I am trying to calculate the theoretical density for lithium oxide using the following formula $$\rho= \frac{n^{'}\sum M_c+\sum M_A}{V_c N_{AV}}$$ where
$n^{'}$ is the number of formula units in unit cell
$M_c$ is the sum of atomic weights of all cations in unit cell.
$M_A$ is the sum of atomic weights of all anions within unit cell.
$V_c$ is the unit cell volume
$N_{AV}$ Avogadro's number.
Here is what I have so far: The structure for lithium oxide is similar to that of FCC so the number of oxygem atoms in this unit cell is $8/8+6/2=4$.
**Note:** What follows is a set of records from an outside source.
Simulation summary

cubic Au6BBi2 (Fm-3m), using the Pd6BBi2 cell parameters
functional: DFT (PBEsol)
electronic density of states near the Fermi level (within about 0.2 eV): 0.329 states/eV per atom

orthorhombic Ba2ZnAl (Imm2)
functional: N12
V/N: 30.9 Å3/atom

Cs4Au2PSb (Amm2)
functional: r2SCAN meta-GGA
vt (polycrystal): 0.939 km s⁻¹
Debye temperature ΘD from the average sound velocity: 92.83 K

double perovskite La2ZnPtO6
functional: DFT (PBEsol)
V/N: 12.5 Å3/atom

Mg2Ge (P-62m)
functional: DFT-LDA
V/N: 19.4 Å3/atom

hexagonal IrPb (P63/mmc)
functional: DFT (PBEsol)
formation energy from the elements: 0.27 eV atom⁻¹

tetragonal Cs2PbF2I4 (I4/mmm)
functional: DFT (PBEsol)
remark: doubtful: the gap is so narrow that the bands may be inverted
effective mass of electrons: 0.34 m_0

monoclinic Co3Ni3Sn2 (Pm)
functional: MACE-MPA-0 (machine-learned potential)
formation energy from the elements: -0.03 eV atom⁻¹

HfWZr2Si4 (Pmm2)
functional: HSE06 hybrid DFT
lowest Γ-point phonon frequency excluding acoustic modes (imaginary reported as negative): 39.60 cm-1

simple cubic silicon, +0.75% equibiaxial strain in (001)
functional: AM05
computed electronic band gap: 0.00 eV
expt.: unstrained Si (phase not stated): band gap = 1.12 eV (near room temperature)

ZnAu2Ga (P63/mmc), at 2.5 GPa
functional: r2SCAN meta-GGA
V/N: 17.1 Å3/atom

trigonal AuSnBi (P3m1)
functional: WC
electronic density of states near the Fermi level (within about 0.2 eV): 0.460 states/eV per atom
Fermi velocity averaged over the Fermi surface: 10.96 10⁵ m/s

tetragonal TiZnCd2 (P4/mmm), using the TiZnIn2 cell parameters
functional: DFT (PBEsol)
mean nearest-neighbour distance: 2.935 Å
Cd-site bond length averaged over the 12 nearest neighbours: 2.949 Å

monoclinic Ag3CoCu6Al2 (Cm)
functional: r2SCAN+rVV10
net magnetic moment μ: 0.16 μB/atom

cubic PtIn7 (Fm-3m)
functional: rMS-RPBEl
electronic density of states near the Fermi level (within about 0.2 eV): 0.501 states/eV per atom

rhombohedral Sc2MnTiO6 (R3)
functional: PET-OMat-S (machine-learned potential)
elastic modulus C44: 64.66 GPa
νH: 0.310
polycrystalline longitudinal sound velocity: 7.742 km s⁻¹
vt (polycrystal): 4.060 km s⁻¹
Debye temperature ΘD from the average sound velocity: 597.1 K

DFT results

Task: estimate the HSE06 result for Fe3Sb(PO4)6 in R3.
Answer: calculated band gap 0.00 eV

Q: What does r2SCAN give for TiAs2 (titanium diarsenide) in Pnma?
A: The calculated band gap is 0.00 eV.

Calculated properties

* orthorhombic AgAl₃Ni₂ (space group Cmmm): GGA-PBEsol volume 13.1 Å^3/atom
Within HSE06, pyrite-type MgTe2 (Pa-3) is found to have a computed band-gap energy of 1.9 eV.

The (111) surface plane of Hf8C3N2 (C2/m, No. 12) was studied in r2SCAN, where its surface formation energy equals 2.3 J/m2.

Within HSE06, Lu2MnTiO6 (P21/c, No. 14) is found to have a computed band-gap energy of 3.3 eV.

Cu16Zn8Ge8OS31 (Cm) was studied in r2SCANh, where its average volume per atom equals 18 Å3/atom.

ThFe2Si2 (I4/mmm, No. 139) was studied in r2SCAN, where its G-modulus equals 77 GPa and its Young's modulus equals 192 GPa.

hafnium nickel tin half-Heusler was studied in RPA on RPBE's orbitals, for r2SCAN's lowest face, where its RPA surface energy equals 2.17 J/m2.

Within r2SCAN, bismuth bromide (Pnma, No. 62) (without spin polarization) is found to have a mass per unit volume of 5.49 g/cm³ and a cohesive energy (E_coh) of 2.35 eV/atom. Experiment gives BiBr3 (P21/c) a density of 5720 kg/m³, or 5.72 g/cm³ (298 K) and a cohesive energy of 1.96 eV per atom (heats of formation).

Within the study of doping limits (r2SCAN, against HSE06's band edges), BaSrCaIn6O12 (P-6, No. 174) is found to have an n-type doping limit below the CBM of 1.38 eV and a p-type doping limit above the VBM of 1.55 eV.

The (101) surface plane of kesterite Ag2ZnSnTe4 was studied in r2SCAN, where its surface formation energy equals 0.3 J/m2.

Na6Si2Se7 (C2/c, No. 15) was studied in r2SCAN+rVV10, where its G-modulus equals 12 GPa and its Young's modulus equals 32 GPa.

Within r2SCAN, the (105) surface plane of Fe2Co3 (I4/mmm, No. 139) is found to have a work function of 4.9 eV.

If the unit cell is to have an electrically neutral charge, it must have a total of $8$ lithium anions. The radius of a oxygen ion with a coordination number of 8 is about $128$pm and for lithium with a coordination number of 4 is about $73$ pm
Since the crystal structure is cubic, the volume is $a^3$ but we need to write $a$ in terms of the radius of the lithium and oxygen ions.
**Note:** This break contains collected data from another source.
Calculated properties

| Compound | Symmetry | System | Theory | Calculated bandgap energy [eV] |
|---|---|---|---|---|
| RbLaSe2 | R-3m | - | DFT-LDA | 2.06 |
| Ca2Mg2AsS2Cl | Imm2 | - | HSE06 hybrid DFT | 2.64 |
| Rh2AgCu3 | P4/mmm | - | HSE06 hybrid DFT | 0.00 |
| BaRuP | P4/nmm | - | AM05 | 0.00 |
| InAl2NP2 | Imm2 | (001) plane strained biaxially by -1.5% | EV93 | 1.31 |
| Al2PAs | P-4m2 | (110) plane strained biaxially by -1% | GLLB-SC | 2.42 |
| ZrRhPdAu | Pmmm | -0.8% [010] uniaxial strain | HSE06 hybrid DFT | 0.00 |
| FrPdH2 | Cmcm | - | PBEsol+SOC | 0.00 |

P1 S2 Se2 Tl1 in C2 | TM | volume: 26.2 A^3/atom
Au1 Cu1 In4 in P4/mmm | DFT (LDA) | DOS near EF (about ±0.2 eV): 0.347 states/eV per atom
Ag1 Al1 S1 Te1 in I2₁2₁2₁ | DFT (PBEsol) | formation energy: -0.49 eV/atom
F6 Mo1 V1 in R3̄, +2.25% [112̄0] uniaxial strain | MACE-MPA-0 (machine-learned potential) | volume: 14.5 A^3/atom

Crystal & Symmetry & Theory & Electron band mass [m₀] \\
\hline
Ga3AlB2N6 & Cm & r2SCAN & 0.37 \\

Computed values

DD-PBE0 gives LiO4Cl in I-42m a computed band-gap energy of 10.89 eV.

HSE06 predicts that GaAl3As4 in P3m1 has a computed band-gap energy of 1.98 eV. Experiment gives Ga0.25Al0.75As (alloy, F-43m) a band gap of 2.0 eV (300 K, indirect, Schottky barrier photoresponse).

PBEsol+D3(BJ) gives chalcopyrite ZnSiAs2 a computed band-gap energy of 0.97 eV. In the lab, ZnSiAs2 (I-42d) shows a band gap of 1.7 eV.

DSH gives GaAlBP3 in P3m1 (biaxial ε_∥ = +0.75%, (0001) plane) a computed band-gap energy of 1.81 eV.

r2SCAN gives MgIn2GeN4 in I-42m (biaxial ε_∥ = -1.5%, (100) plane) a computed band-gap energy of 1.25 eV.

TPSSh predicts that ZrTiSnS6 in P3m1 has a computed band-gap energy of 1.09 eV.

PBEsol+DMFT predicts that VAlB in Cmcm has a computed band-gap energy of 0.00 eV.

LDA+SOC predicts that NiCuTe in F-43m (at 15 GPa) has a computed band-gap energy of 0.00 eV.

From the structure we can deduce that $a=2\sqrt{2}(r+R)$ (since lithium and oxygen ions touch along the diagonal of a square).
The atomic weight for oxygen is $16$g/mol and the atomic mass for lithium is $6.491$g/mol
$$\rho = \frac{4\times 16+8\times 6.491}{16\sqrt{2}(73\times10^{-10}+128\times10^{-10})^3\ (6.022 \times 10^{23})}=1.05 \text{ g/cm}^3$$
The theoretical density however is closer to $2$ am I missing something?